TLDR:
A lock-up agreement is a contractual commitment by insiders—founders, executives, employees, pre-IPO investors—to refrain from selling their shares for a specified period following an IPO, typically 180 days. Lock-ups protect newly-public companies from immediate insider selling pressure that could destabilize trading prices and harm public investors. They are essentially universal in US IPOs and equivalent constraints exist in most major markets.
Standard Lock-Up Terms
Typical lock-up provisions include: 180-day restriction period from IPO pricing date, applicable to all officers, directors, employees with significant equity, and pre-IPO investors holding meaningful positions, with limited exceptions for: bona fide gifts, certain estate planning transfers, exercises of options that comply with company policies, and shares acquired in the IPO open market. The lock-up is administered by transfer agent restrictions, broker holds, and contractual covenants. Some recent IPOs have included “lock-up release triggers” allowing early release if specific stock price thresholds are sustained.
Lock-Up Variations
Modern variations include: staggered lock-ups (different release dates for different categories of insiders), price-based release triggers (Spotify, Slack used these), longer lock-ups for control persons (12-18 months for founders in some deals), and lock-up exceptions for charitable donations and certain trust transfers. Direct listings (Spotify 2018, Slack 2019, Roblox 2021) typically don’t include traditional lock-ups, allowing insider liquidity from day one—a feature some institutional investors prefer for cleaner price discovery.

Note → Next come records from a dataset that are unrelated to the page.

Simulation summary

fluorite CaF2, point defect O_F
functional: DD-RSH-CAM
nearest-neighbor O-F distance (charge state +3): 1.33 Å
off-center displacement of O (charge state +3): 0.09 Å
nearest-neighbor O-F distance (charge state +2): 1.32 Å
off-center displacement of O (charge state +2): 0.14 Å
nearest-neighbor O-F distance (charge state +1): 2.44 Å
off-center displacement of O (charge state +1): 0.01 Å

{"compound": "α-B", "system": "(0001) surface, B termination above B and B, from the bulk band edges", "method": "HSE", "ionization potential [eV]": 6.05}
{"compound": "MnPtTeO6", "space_group": "P-31c", "system": "(0001) surface, ending in half a plane of Mn over 3 O, from the bulk band edges", "method": "r²SCAN+U", "ionization potential [eV]": 6.47}
{"compound": "CuMgZnF6", "space_group": "P4_2nm", "system": "(0 0 1) surface, ZnF2 termination above MgF2, from the bulk band edges", "method": "HSE", "electron affinity (EA) [eV]": 3.60}
{"compound": "scheelite-type ScVO4", "space_group": "I4_1/a", "system": "(1 0 1) surface, ScO termination above O", "method": "r²SCAN", "outward shift δz of outer O atoms with respect to mid-slab [Å]": 0.25, "outward shift δz of outer Sc atoms with respect to mid-slab [Å]": -0.37}
{"compound": "Mg6Ir", "space_group": "Cmcm", "system": "(1 1 1) surface, Mg termination above Mg, Mg, Mg and Ir", "method": "r²SCAN", "outward shift δz of outer Mg atoms with respect to mid-slab [Å]": -0.14}
{"compound": "Y3Ir2PdIn2Sn", "space_group": "Amm2", "system": "(0 1 0) surface, a half layer of In termination above Ir", "method": "r²SCAN", "work function [eV]": 3.83}
{"compound": "Zn3TeS2", "space_group": "Cc", "system": "S vacancy, site 4a at 0.4 0.26 0.64", "method": "r²SCAN with HSE06 band edges", "(+2/0) level relative to the valence band maximum [eV]": 1.20, "(+2/0) level's depth below the conduction band minimum [eV]": 1.38, "(0/-2) level relative to the valence band maximum [eV]": 1.95, "(0/-2) level's depth below the conduction band minimum [eV]": 0.63}
{"compound": "CeCu2Cl6", "space_group": "R3", "method": "r²SCAN+rVV10", "minimum Cu–Cl interatomic distance [Å]": 2.21, "minimum Ce–Cl interatomic distance [Å]": 2.66}
{"compound": "diamond cubic Si", "space_group": "Fd-3m", "system": "B on Si's site next to S on Si's site", "method": "r²SCAN", "binding energy of the complex (B_Si^-1 + S_Si^+2 -> (B_Si-S_Si)^+1, positive if bound) [eV]": 0.72, "binding energy of the complex (B_Si^-1 + S_Si^+1 -> (B_Si-S_Si)^0, positive if bound) [eV]": 0.42}
{"compound": "Ba(FexIr1−x)2P2 (x = 0.25)", "space_group": "I4/mmm", "system": "random solid solution", "method": "r²SCAN", "average magnitude of the local Fe spin moment (atomic spheres) [μ_B]": 0.77}
{"compound": "SiN2", "space_group": "Pa-3", "system": "(2 0 1) surface, N termination above N and 2 Si", "method": "r²SCAN", "surface energy σ [J/m^2]": 3.45}
{"compound": "K5BiO", "space_group": "Immm", "method": "r²SCAN+rVV10", "mean atomic volume [Å3/atom]": 33.7}
{"compound": "D019 MoRh3", "space_group": "P63/mmc", "system": "(0001) surface, ending in MoRh3 over MoRh3", "method": "r²SCAN", "surface energy σ [J/m^2]": 2.54}
{"compound": "Nb3As", "space_group": "P42/n", "system": "(100) surface, ending in Nb over As", "method": "r²SCAN", "outward shift δz of outer Nb atoms with respect to mid-slab [Å]": -0.47}
{"compound": "Cu2CdGeTe2.5Se1.5", "space_group": "I-42m", "system": "random solid solution", "method": "r²SCAN+rVV10", "average Cu–Te bond length [Å]": 2.55, "average Cu–Se bond length [Å]": 2.41, "average Cd–Te bond length [Å]": 2.81, "average Cd–Se bond length [Å]": 2.67, "average Ge–Te bond length [Å]": 2.61, "average Ge–Se bond length [Å]": 2.44}
{"compound": "Rb2Li2GeO4", "space_group": "P-1", "system": "(010) surface, ending in O over Rb", "method": "r²SCAN", "surface energy σ [J/m^2]": 0.50}
{"compound": "ordered W0.5Mo0.5Se2", "space_group": "P-6m2", "system": "Se_W, in the growth environment that most promotes this defect", "method": "r²SCAN+rVV10 with HSE06 band edges", "remark": "further charges may be stable", "midgap formation energy [eV]": 3.00}
{"compound": "alpha-CaZn2(PO4)2", "system": "(0 0 1) surface, O termination above Zn, from the bulk band edges", "method": "r²SCAN", "ionization potential [eV]": 8.18}
{"compound": "KPO2F2", "space_group": "Pnma", "system": "(2 1 0) surface, F termination above OF, from the bulk band edges", "method": "r²SCAN", "electron affinity (EA) [eV]": 1.46}
{"compound": "Mg6Se5S", "space_group": "C2/m", "system": "V_Se, 4g position, fractional coordinates 0, 0.33, 0, growth environment where the defect forms most readily", "method": "r²SCAN with HSE06 band edges", "remark": "further charges may be stable", "defect formation energy at the valence band maximum (q = +2) [eV]": -2.83, "defect formation energy at the valence band maximum (q = +1) [eV]": -0.70, "defect formation energy at the valence band maximum (q = 0) [eV]": 1.61}
{"compound": "h-BN", "space_group": "P63/mmc", "system": "interstitial H next to interstitial H", "method": "HSE", "(0/-2) level relative to the valence band maximum [eV]": 4.88, "(0/-2) level's depth below the conduction band minimum [eV]": 0.67}
{"compound": "ZnO", "system": "Si_Zn–V_O", "method": "HSE", "binding energy of the complex (E_F at the CBM, positive if bound) [eV]": -1.16, "binding energy of the complex (neutral pair from neutral constituents, positive if bound) [eV]": -1.16}
{"compound": "sinoite (Si2N2O)", "system": "V_Si", "method": "HSE", "remark": "the host may rearrange around v_Si(-2); v_Si(-3) may not be converged; v_Si can rearrange into a lower defect", "(-2/-3) level relative to the valence band maximum [eV]": 3.80, "(-2/-3) level's depth below the conduction band minimum [eV]": 2.81}
{"compound": "MgIr4ZnGa2", "space_group": "P4/mmm", "system": "(001) surface, ending in half a plane of MgGa over 2 Ir", "method": "r²SCAN", "surface energy σ [J/m^2]": 2.32}
{"compound": "Zn2GaO2N", "space_group": "Cmc2_1", "system": "(1 0 0) surface, ZnO termination above GaN, from the bulk band edges", "method": "r²SCAN", "electron affinity (EA) [eV]": 4.26}
{"compound": "defect chalcopyrite ZnGa2Te4", "space_group": "I-4", "system": "Nd_Zn", "method": "r²SCAN+rVV10 with HSE06 band edges", "ZPL position for hole capture by a center of charge 0 [eV]": 1.41, "structural relaxation energy after a defect of charge 0 captures a hole [eV]": 0.39, "mean phonon energy E_ph for capture of a hole by the 0 charge state [meV]": 13, "Huang–Rhys factor S (lower bound, hole capture, q = 0)": 29.5, "crossing-point barrier for nonradiative multiphonon hole capture by the center in charge state 0 [eV]": 0.67, "emission peak energy for radiative hole capture in charge state 0 [eV]": 1.02}
{"compound": "2H-MoSeS", "space_group": "P6_3mc", "system": "V_Se", "method": "r²SCAN+rVV10 with HSE06 band edges", "N_unpaired (q = 0)": 0.00, "N_unpaired (q = -1)": 1}
{"compound": "La4Si2O7S3", "space_group": "I41/amd", "system": "S vacancy, site 4a at 0 0.75 0.12", "method": "r²SCAN with HSE06 band edges", "remark": "further charges may be stable", "ZPL position for hole capture by a center of charge +1 [eV]": 2.50, "structural relaxation energy after a defect of charge +1 captures a hole [eV]": 0.72, "mean phonon energy E_ph for capture of a hole by the +1 charge state [meV]": 42, "Huang–Rhys factor S (lower bound, hole capture, q = +1)": 17.1, "crossing-point barrier for nonradiative multiphonon hole capture by the center in charge state +1 [eV]": 1.11, "emission peak energy for radiative hole capture in charge state +1 [eV]": 1.78}
{"compound": "Hf3Al3C5", "space_group": "P63/mmc", "system": "(10-11) surface, ending in Hf (out of HfAlC) over Al (out of AlC), C, Al (out of HfAl2), C, C (out of AlC), Al (out of HfAlC), C, Hf, Hf, HfC (out of HfAlC), Al (out of AlC), C, C, HfAl (out of HfAl2), C, C (out of AlC) and HfAlC and, on the other side, ending in Al (out of AlC) over C, Al (out of HfAl2), C (out of AlC), Al (out of HfAlC), C, Hf, HfC (out of HfAlC), Al (out of AlC), C, HfAl (out of HfAl2), C, C (out of AlC), AlC (out of HfAlC) and C", "method": "r²SCAN", "mean E_surf [J/m^2]": 2.60, "average of the principal surface stresses (mean of both faces, tension positive) [N/m]": 2.6}
{"compound": "Zn3Mo2O9", "space_group": "P2_1/m", "system": "Ce_Zn, 2a site (0, 0, 0), most favorable growth conditions for the defect", "method": "r²SCAN with HSE06 band edges", "midgap formation energy [eV]": 1.27}
{"compound": "Ba2CaF6", "space_group": "Immm", "system": "interstitial Ca, in the growth that favours it most", "method": "r²SCAN with HSE06 band edges", "defect formation energy at the valence band maximum (q = +2) [eV]": -11.90}
{"compound": "Ca4Si2O7F2", "space_group": "P21/c", "system": "Cl on O's site, site 4e at 0.3 0.54 0.84, in the growth that favours it most", "method": "r²SCAN with HSE06 band edges", "defect formation energy at the valence band maximum (q = +1) [eV]": -2.32, "defect formation energy at the valence band maximum (q = 0) [eV]": 3.09, "defect formation energy at the valence band maximum (q = -1) [eV]": 7.96}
First-principles data

rock-salt rubidium fluoride (001), 11.2 Å thick film by HSE06@PBE => electron affinity 0.7 eV
Cs2TiBrICl4 in I4mm by PET-MAD-S 1.6+D3(BJ) (machine-learned potential) => stiffness matrix element C44 10.82 GPa, ω_max(Γ) of the simulation cell 329.2 cm-1, enthalpy of mixing ΔH_mix from the I4mm end members Cs2TiBrI5 and Cs2TiBrCl5 2.470 meV atom⁻¹
quartz (silicon dioxide) in P3221, (0001) surface, 5.5 Å thick film by r²SCAN+rVV10 (remark: doubtful: it includes the strain energy of another functional's geometry) => surface energy 2.6 J m⁻²; vs experimental value: SiO2 (quartz, P3121): mean surface energy 0.78 J/m² (powder)
Ba2SrZr2SnO9 in P3m1 by GGA-PBEsol (remark: doubtful: it includes the strain energy of another functional's geometry) => formation energy -3.0 eV per atom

formula  space group  case  theory  theoretical VBM–CBM gap [eV]
Cu2SnSSe2  Cmc21  (110) surface, 5.9 Å film  DFT-PBEsol  0.48
HfZr4C4  I4/m  (101) surface, 11.8 Å film  hybrid DFT (HSE06)  0.00
M-type GdTaO$_{4}$(110)  C2/c  14.4 Å film  hybrid DFT (HSE06)  5.11
potassium lead tin selenide (K$_{2}$PbSn$_{2}$Se$_{4}$)  C2/m  -  hybrid DFT (HSE06)  1.10
Hf2Ni2Sn  P42/mnm  (100) surface, 14.0 Å film  HSE03  0.00
SrSn2Se3  P-3m1  (10-10) surface, 7.4 Å film  HSEsol  0.85
Nb$_{6}$Mo$_{6}$Pb$_{2}$SiGe  R3  -  HSE12  0.00
NaGeBiTe$_{3}$  P3m1  -  hybrid DFT (HSE06)  1.36
MgZnAg4Si2S8  Amm2  -  B1WC  2.31
Si4CGe3  I-42m  (100) surface, 5.2 Å film  DFT (r2SCAN)  0.00
Zr$_{4}$SiC$_{2}$P(11$\bar{2}$0)  P$\bar{6}$m2  5.0 Å film  HSE12  0.00
Pd$_{2}$AuIn$_{2}$ intermetallic  -  (100) film, about 11 Å thick (on the ordered crystal's own axes), with Cu for the outermost In  DFT (r2SCAN)  0.00
Ru$_{2}$Ir$_{2}$CuAl$_{3}$ intermetallic  R$\bar{3}$m  (11$\bar{2}$0) slab, 6.3 Å film  hybrid DFT (HSE06)  0.00
Ba$_{8}$N$_{4}$BrClI$_{2}$  P2/m  -  r²SCAN0  2.79
Au$_{5}$Al intermetallic  P$\bar{6}$2m  (10$\bar{1}$0) slab, 4.3 Å film  hybrid DFT (HSE06)  0.00
CoCuSn2  P-3m1  (10-10) surface, 6.9 Å film  DFT (LDA)  0.00
Ga$_{2}$Al$_{3}$As$_{3}$Sb$_{2}$(100)  Imm2  4.1 Å film  DFT-PBEsol  0.93
SnPtSSe3  Cm  -  rev-vdW-DF2  0.00
Ba$_{2}$HgO$_{2}$Br$_{2}$(010)  C2/m  4.2 Å film  DFT-PBEsol  3.53
BaIn$_{3}$Bi intermetallic  I4mm  (100) slab, 9.8 Å film  HISS  0.00
Sr2Rh  Fm-3m  (110) surface, 10.2 Å film  r²SCAN+D3(BJ)  0.00
potassium sodium thallium oxide (KNaTl$_{2}$O$_{2}$)  Cm  (010) slab, 7.1 Å film  DFT-PBEsol  1.49
Cs3H2F  I4/mmm  (100) surface, 6.5 Å film  HSEsol  2.43
MoCo5  P-62m  (10-10) surface, 3.8 Å film  HSEsol  0.00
Calculations on trigonal GeSi$_2$ (#156) with DFT-LDA yield an average volume per atom of 20.8 Å³ per atom.
With r2SCAN+rVV10, we obtain for SnGeO2 (P4mm) (-4.5% biaxial strain in the (001) plane, other dimensions held) an energy relative to the unstrained structure of 50.01 meV atom⁻¹ and an average in-plane stress (σ$_{xx}$ + σ$_{yy}$)/2 (tensile > 0) of -12.81 GPa.
With DFT (PBEsol), we obtain for monoclinic MnNb$_2$O$_6$ (#12) a magnetic moment per atom of 0.56 μ_B/atom.
Calculations on Sn3SeS (Cmcm) with DFT (PBEsol) yield an average DOS within approximately ±0.2 eV of the Fermi level of 0.333 states/eV per atom.
Calculations on orthorhombic SrIn$_4$AgPd$_2$ (#71) with HISS yield an average DOS within approximately ±0.2 eV of the Fermi level of 0.303 states/eV per atom.
Calculations on orthorhombic VAg$_4$ (#69) with DFT (r2SCAN) yield an a-axis length of 3.942 Å, a b lattice parameter of 3.937 Å, a c of 21.14 Å, a density of 9.767 g/cm3, a nearest-neighbor distance averaged over all atoms of 2.786 Å and a mean separation ⟨d⟩ between silver and its 12 closest neighbors of 2.865 Å.
With DFT (PBEsol), we obtain for rhombohedral KLiSn$_2$Br$_6$ (#146) (remark: without LO-TO splitting) a highest optical phonon frequency at Γ of 190 cm^-1.
Calculations on trigonal HfZrSnSe$_6$ (#149) (ε$_{biax}$ = -1.5% in the (0001) plane) with r2SCAN+D3(BJ) yield an ε$_⊥$ (normal to the (0001) plane) of 0.836 %.
Calculations on monoclinic Ca$_4$H$_6$BrCl (#12) with hybrid DFT (HSE06) (remark: doubtful: it includes the strain energy of another functional's geometry) yield an energy relative to the composition-weighted average of Ca$_2$H$_3$Br and Ca$_2$H$_3$Cl in their P$\bar{3}$m1 forms of 2.601 meV atom⁻¹.
With hybrid DFT (HSE06), we obtain for NiCuTe (F-43m) (at 5 GPa) a calculated band gap of 0.00 eV.
Calculations on LaTiTaO6 (P-31c) with hybrid DFT (HSE06) yield a calculated band gap of 5.24 eV.
Calculations on ScZr3O (Pm-3m) with DFT (r2SCAN) (remark: without LO-TO splitting) yield a highest optical phonon frequency at Γ of 444 cm^-1.
Calculations on orthorhombic Ga$_5$P$_3$Se$_3$ (#25) with SCAN+rVV10 yield a directional harmonic mean hole mass ⟨1/m$_h$*⟩⁻¹ of 0.577 m_0.
Calculations on tetragonal NaTbO$_2$ (#141) (ε$_{biax}$ = -1% in the (001) plane) with DFT (PBEsol) (remark: without LO-TO splitting) yield a highest optical phonon frequency at Γ of 390 cm^-1.
With hybrid DFT (HSE06), we obtain for Zr2As (I4/mmm) (-1% uniaxial strain along [001]) a lowest zone-center optical phonon frequency (negative if imaginary) of 94.78 cm^-1.
With GW (G0W0 from PBE), we obtain for cubic LaSeCl (#216) a calculated band gap of 4.26 eV.
With hybrid DFT (HSE06), we obtain for Na3AsS4 (I-43m) an average volume per atom of 22.1 Å³ per atom.
Calculations on monoclinic Si$_6$CSn$_2$Ge$_3$ (#5) (ε$_{biax}$ = -0.8% in the (001) plane) with SCAN (remark: doubtful: the gap is so narrow that the bands may be crossed or inverted) yield a calculated direct band gap of 0.101 eV.
With SCAN+rVV10, we obtain for tetragonal ScCuOS (#129) an enthalpy of formation of -2.17 eV/atom.
With hybrid DFT (HSE06), we obtain for tetragonal Y$_3$AgGa$_2$ (#123) (with the lattice vectors of Sc$_3$AgGa$_2$) (remark: without LO-TO splitting) a highest optical phonon frequency at Γ of 216 cm^-1.
With OFR2, we obtain for orthorhombic BaCdPt$_2$In (#22) an enthalpy of formation of -0.67 eV/atom.
With hybrid DFT (HSE06), we obtain for rhombohedral InGa$_2$B$_2$N$_5$ (#160) (at 1.5 GPa) an average volume per atom of 9.8 Å³ per atom.
Calculations on tetragonal HfZr$_2$ (#139) with r2SCAN+SOC yield an enthalpy of formation of 0.06 eV/atom.
With HSE06+D3, we obtain for monoclinic ZrS$_3$ (#11) an average volume per atom of 21.1 Å³ per atom.
Calculations on HfCuIn (P63/mmc) with DFT (r2SCAN) yield a (ρλ)_c of 5.930 10⁻¹⁶ Ω m².
With hybrid DFT (HSE06), we obtain for monoclinic KNaMg$_2$Ge$_4$O$_{10}$F$_2$ (#12) an average volume per atom of 13.7 Å³ per atom.
With DFT (PBEsol), we obtain for tetragonal Cs$_2$AgCl$_7$ (#139) (+0.8% uniaxial deformation along [001]) a calculated band gap of 0.94 eV.
Calculations on C38-type MnAlGe (ε$_{biax}$ = +2% in the (110) plane) with rev-vdW-DF2 yield a magnetic moment per atom of 0.65 μ_B/atom. Experimentally, MnAlGe (P4/nmm) has a net moment of 0.567 μB/atom (extrapolated to 0 K, by magnetisation measurements, on a single crystal).
With DFT (PBEsol), we obtain for orthorhombic La$_2$SeO$_5$ (#39) an average volume per atom of 16.4 Å³ per atom.
With DFT-LDA, we obtain for monoclinic TeSePtS$_6$ (#8) (remark: doubtful: it includes the strain energy of another functional's geometry) an enthalpy of formation of -0.14 eV/atom.
With HISS, we obtain for B19 MoRh (+2.4% uniaxial deformation along [010]) an average volume per atom of 14.3 Å³ per atom.
Calculations on cubic ZrMnCoGe (#216) (ε$_{biax}$ = -3% in the (001) plane) with DFT (r2SCAN) (remark: doubtful: the gap is so narrow that the bands may be crossed or inverted) yield a calculated band gap of 0.13 eV.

Practical and Strategic Considerations
Lock-up expiration is a closely-watched event: stock prices often decline modestly as insider selling becomes possible (the “lock-up expiry effect”). Sophisticated insiders typically have planned exits: 10b5-1 trading plans implemented before lock-up expiry, structured selling programs, and coordination with research analysts on disclosure timing. For founders and key employees, lock-up release represents a critical wealth-management moment—diversification of concentrated equity holdings is often initiated. Pre-IPO planning around lock-up release (estate planning, diversification strategies, tax positioning) is essential. Turkish IPOs under SPK rules typically have 1-2 year mandatory holding periods for founders/significant shareholders, often longer than US 180-day lock-ups.